I am having trouble understanding how to begin with this question:
If ten points are picked independently and at random on the interval (0,1):
(a) What is the probability that point nearest 1 (i.e., the largest of the 10 numbers selected) will lie between 0.9 and 1.0.
(b) The probability is 1/2 that the point nearest 0 will exceed what number?
I'm assuming I need to apply the formula below somehow with $n = 10$ and $k = 10$ (since this is the largest value in the sample) and assuming $X$ follows a uniform distribution.

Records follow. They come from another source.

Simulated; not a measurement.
{"formula": "ScMn6Ge6", "space_group": "P6/mmm", "property": "vacancy", "of": {"defect": "Sc vacancy", "charge": 0}, "method": {"name": "r²SCAN supercell, relaxed in a fixed cell", "program": "dft", "known_error": "In 25 pure metals the vacancy's energy was 0.3 eV from the measured one on average and up to 1.1 eV off; no alloy or metallic compound was checked, and of magnetic compounds only two oxides, whose O vacancies were 0.3 and 0.9 eV too high."}, "notes": ["It is in an antiferromagnetic supercell of 104 atoms that repeats every 10.2 Å.", "In the compound the chemical potential of Sc is at most its element's, and wherever it is lower, the vacancy costs less by as much.", "The remaining notes are on the crystal's structure and ground state.", "r²SCAN can give a metal moments that are too large, or that the real one lacks, and can choose the wrong order."], "values": {"formation_energy_with_its_atom_put_in_its_element_eV": 3.51, "the_same_with_no_atom_moved_eV": 3.92, "element_as": "hcp Sc (space group P6_3/mmc, ferromagnetic in r²SCAN, unlike the real metal; the moments lower that metal by about 40 meV per Sc atom)", "change_of_net_moment_muB": 0.0}, "structure": {"cell": {"a": 5.125, "c": 8.086}, "sites": [["Sc", "1a", 0, 0, 0], ["Mn", "6i", 0.5, 0, 0.2502], ["Ge", "2c", "1/3", "2/3", 0], ["Ge", "2d", "1/3", "2/3", 0.5], ["Ge", "2e", 0, 0, 0.3388]], "relaxed_in": "r²SCAN", "starting_structure": "a measured one from the Crystallography Open Database"}, "ground_state": {"method": "r²SCAN", "program": "dft", "energy_above_hull_meV_per_atom": 3, "magnetic_order": "antiferromagnetic"}, "notes_on_the_results": {"notes": ["Relaxing moves the nearest atoms: 8 Ge by 0.02 to 0.50 Å inwards; 12 Mn by 0.01 Å outwards.", "A learned potential (PET-OMat) gave DFT its first guess, and found no other low minimum by pushing the atoms around this vacancy. From the undistorted crystal, DFT reached the same energy."]}, "run_times": {"this_property": ["The learned potential PET-OMat, relaxations of a supercell with a vacancy (103 atoms, 1 defect position): 77 s on 16 vCPUs (AMD EPYC).", "r²SCAN relaxation in a fixed cell, 3 runs (18 k-points, spin-polarised): from 3.0 min (104 atoms, 4 steps) to 4.2 min (103 atoms, 7 steps) on 16 vCPUs (AMD EPYC), summing to 10 min.", "r²SCAN single point, 3 runs (spin-polarised): from 57 s (26 atoms, 576 k-points) to 8.3 min (103 atoms, 144 k-points) on 16 vCPUs (AMD EPYC), summing to 11 min.", "r²SCAN single point (26 atoms, 72 k-points, spin-polarised): 38 s on 4 vCPUs (AMD EPYC).", "Together these used 6.1 vCPU-hours.", "Its runs, timed or not, include those on the perfect crystal, but not any shared ones behind its element's energy."]}}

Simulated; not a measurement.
{"formula": "Mn2Br3F", "space_group": "C2/m", "property": "band gap", "method": {"name": "HSE06, without phonons or spin–orbit coupling", "program": "dft"}, "notes": ["Excitations within a partly filled d shell can absorb light far below this gap.", "Coordinates of k are in the reciprocal axes of the conventional cell.", "The remaining notes are on the crystal's structure and ground state.", "r²SCAN+U+rVV10 can choose the wrong magnetic order, or give one to a crystal that really has none."], "structure": {"cell": {"a": 16.875, "b": 3.739, "c": 12.068, "beta": 124.49}, "sites": [["Mn", "4i", 0.2177, 0, 0.0996], ["Mn", "4i", 0.2781, 0, 0.6516], ["Br", "4i", 0.0996, 0, 0.1809], ["Br", "4i", 0.3519, 0, 0.5035], ["Br", "4i", 0.373, 0, 0.099], ["F", "4i", 0.235, 0, 0.7849]], "relaxed_in": "r²SCAN+U+rVV10 (U = 1.7 eV on Mn)", "starting_structure": "a calculated one from the Alexandria database"}, "values": {"band_gap_eV": 4.36, "gap_type": "direct", "valence_top_at": "Γ", "conduction_bottom_at": "Γ", "least_direct_gap_eV": 4.36, "sizes_of_the_largest_moments_within_atomic_spheres_μB": {"Mn": 4.28}}, "ground_state": {"method": "r²SCAN+U+rVV10", "program": "dft", "energy_above_hull_meV_per_atom": 47, "band_gap_eV": 3.69, "magnetic_order": "antiferromagnetic"}, "notes_on_the_results": {"notes": ["The valence bands are as high at the zone-boundary point k = (1, 0, −0.5), to within 0.01 eV."], "on_the_method": {"known_error": "We have no test on such salts of divalent manganese, and in our tests on ten ionic halides without moments, to which it gave 4 to 6 eV, HSE06 was 1.1 to 2.6 eV narrower than the measured band gap."}}, "run_times": {"this_property": ["HSE06 single point with band energies (12 atoms, 24 k-points, bands at 4 k-points, spin-polarised): 28 s on 16 vCPUs (AMD EPYC)."]}}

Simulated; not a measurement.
{"formula": "VIrSi", "space_group": "Pnma", "property": "band gap", "method": {"name": "HSE06, without phonons or spin–orbit coupling", "program": "dft", "known_error": "In our tests HSE06 closed several narrow gaps, of up to 0.3 eV, and an optical one of 0.75 eV. A zero can also be false where the real crystal has a lower symmetry."}, "notes": ["The remaining notes are on the crystal's structure and ground state.", "r²SCAN can give a metal moments that are too large, or that the real one lacks, and can choose the wrong order.", "r²SCAN's large moments on V made several metals' volumes over 5% too large in our tests."], "values": {"band_gap_eV": 0.0}, "structure": {"cell": {"a": 6.127, "b": 3.899, "c": 7.054}, "sites": [["V", "4c", 0.0242, 0.25, 0.177], ["Ir", "4c", 0.1592, 0.25, 0.5554], ["Si", "4c", 0.2732, 0.25, 0.8729]], "relaxed_in": "r²SCAN", "starting_structure": "a calculated one from the Open Quantum Materials Database"}, "ground_state": {"method": "r²SCAN", "program": "dft", "energy_above_hull_meV_per_atom": 0, "band_gap_eV": 0.0, "band_gap_with_spin_orbit_eV": 0.0, "magnetic_order": "antiferromagnetic"}, "notes_on_the_results": {"notes": ["The bands touch, cross or nearly do, so any gap is under 0.05 eV.", "The band edges aren't followed once the gap has closed, so how far the bands overlap or have crossed is unknown."]}, "run_times": {"this_property": ["HSE06 single point with band energies (12 atoms, 108 k-points, bands at 10 k-points, spin-polarised): 68 s on 16 vCPUs (AMD EPYC).", "HSE06 single point (12 atoms, 108 k-points, spin-polarised): 59 s on 16 vCPUs (AMD EPYC).", "Together these used 34 vCPU-minutes."]}}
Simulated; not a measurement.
{"formula": "CaIrO3", "space_group": "Cmcm", "property": "pair of antisites", "of": {"defect": "Ca and Ir on each other's sites", "charge": 0}, "method": {"name": "r²SCAN supercell, relaxed in a fixed cell", "program": "dft", "known_error": "It wasn't checked against measurement; in seven tests a larger cell changed it by up to 0.34 eV, and may change it by more where the two atoms aren't neighbours or leave their sites."}, "notes": ["Two nearby atoms of unlike elements, from among Ca and Ir, were exchanged in an antiferromagnetic supercell of 100 atoms that repeats every 9.3 Å, and all atoms were relaxed in the fixed cell.", "The values leave out spin–orbit coupling.", "The remaining notes are on the crystal's structure and ground state.", "Without a U, r²SCAN can turn an insulating oxide or halide with moments into a metal.", "The magnetic orders were compared without spin–orbit coupling, which is strong on Ir, and can change which is lowest.", "r²SCAN can give a metal moments that are too large, or that the real one lacks, and can choose the wrong order."], "caution": "The crystal's structure or ground state is in some doubt; see the notes after the results.", "values": {"energy_to_exchange_two_nearby_atoms_eV": 4.11}, "structure": {"cell": {"a": 3.17, "b": 9.777, "c": 7.288}, "sites": [["Ca", "4c", 0, 0.2483, 0.25], ["Ir", "4a", 0, 0, 0], ["O", "4c", 0, 0.9217, 0.25], ["O", "8f", 0, 0.3745, 0.5506]], "relaxed_in": "r²SCAN", "starting_structure": "a measured one from the Crystallography Open Database"}, "ground_state": {"method": "r²SCAN", "program": "dft", "energy_above_hull_meV_per_atom": 0, "magnetic_order": "antiferromagnetic", "kind_of_order_is_decided_in_this_method": false}, "notes_on_the_results": {"notes": ["The cheapest pair is Ca–Ir (3.45 Å), whose exchange takes 4.11 eV.", "The mean distance to the atoms that were nearest to each site goes from 2.44 to 2.40 Å with Ir on Ca's site (8 O, which end at 1.96 to 3.00 Å) and from 2.02 to 2.24 Å with Ca on Ir's site (6 O). The only distance that shortens by 0.4 Å or more, to under 3.6 Å, is Ir–O, from 2.52 to 1.96 Å.", "The exchanged atoms' moments: Ir +0.1 μB, against −0.4 on its own site. Each is counted in a sphere whose size follows the atom's shortest bond, so part of a change can come from that. It has a net moment of 0.90 μB.", "A learned potential (PET-OMat) gave DFT its first guesses, and found no other low minimum by pushing the atoms around this pair, leaving aside any in which it goes back. Also relaxed: another Ca–Ir (3.45 Å), 0.06 eV higher; Ca–Ir (3.04 Å), 0.16 eV higher; Ca–Ir (3.03 Å) from its first guess, 0.22 eV higher; Ca–Ir (3.03 Å) from a pushed guess, 0.54 eV higher.", "The remaining notes are on the crystal's structure and ground state.", "Learned potentials relaxed some other structures of this formula and put them higher, and DFT didn't calculate them, so one may still be lower.", "The magnetic order is undecided, since the lowest states are too close to rank with confidence.", "Spin–orbit coupling takes the ground state's density of states at the Fermi level from 0.24 to 0.34 per eV per atom."]}, "run_times": {"this_property": ["The learned potential PET-OMat, relaxations of a supercell with an antisite pair (100 atoms, 4 defect positions): 78 s on 16 vCPUs (AMD EPYC).", "r²SCAN relaxation in a fixed cell, 6 runs (100 atoms, 18 k-points, spin-polarised): from 21 min (6 steps) to 42 min (7 steps) on 16 vCPUs, summing to 3.1 h.", "r²SCAN single point, 11 runs (spin-polarised): from 3.9 min (20 atoms, 720 k-points) to 12 min (100 atoms, 18 k-points) on 16 vCPUs, summing to 87 min.", "r²SCAN single point (20 atoms, 90 k-points, spin-polarised): 37 s on 4 vCPUs (AMD EPYC).", "r²SCAN single point, 2 runs (100 atoms, 144 k-points, spin-polarised): 31 to 33 min each on 32 vCPUs (AMD EPYC).", "Together these used 107 vCPU-hours.", "Its runs, timed or not, include those on the perfect crystal."]}}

$$ g(x_{(k)}) = nF^{n-1}(x_{(n)})f(x_{(n)}) = \left\{\begin{array}{cl} nx^{n-1}_{(n)} & \text{if}\ 0 < x_{(n)} < 1;\\ 0 & \text{otherwise}. \end{array}\right. $$
Call $X_1,\dots,X_n$ the random sample, and $A=\min_i(X_i), B=\max_i(X_i)$.
Then, for $t\in[0,1]$,
$$P(B\le t)=P(\cap \{X_i\le t\})=\prod_iP(X_i\le t)=t^{10}$$
Hence
$$P(0.9\le B\le 1)=1-0.9^{10}\simeq0.65$$
Likewise,
$$P(A\ge t)=P(\cap \{X_i\ge t\})=\prod_iP(X_i\ge t)=(1-t)^{10}$$
Therefore $P(A\ge t)=\frac12$ iff $(1-t)^{10}=\frac12$, iff $t=1-2^{-1/10}\simeq 0.067$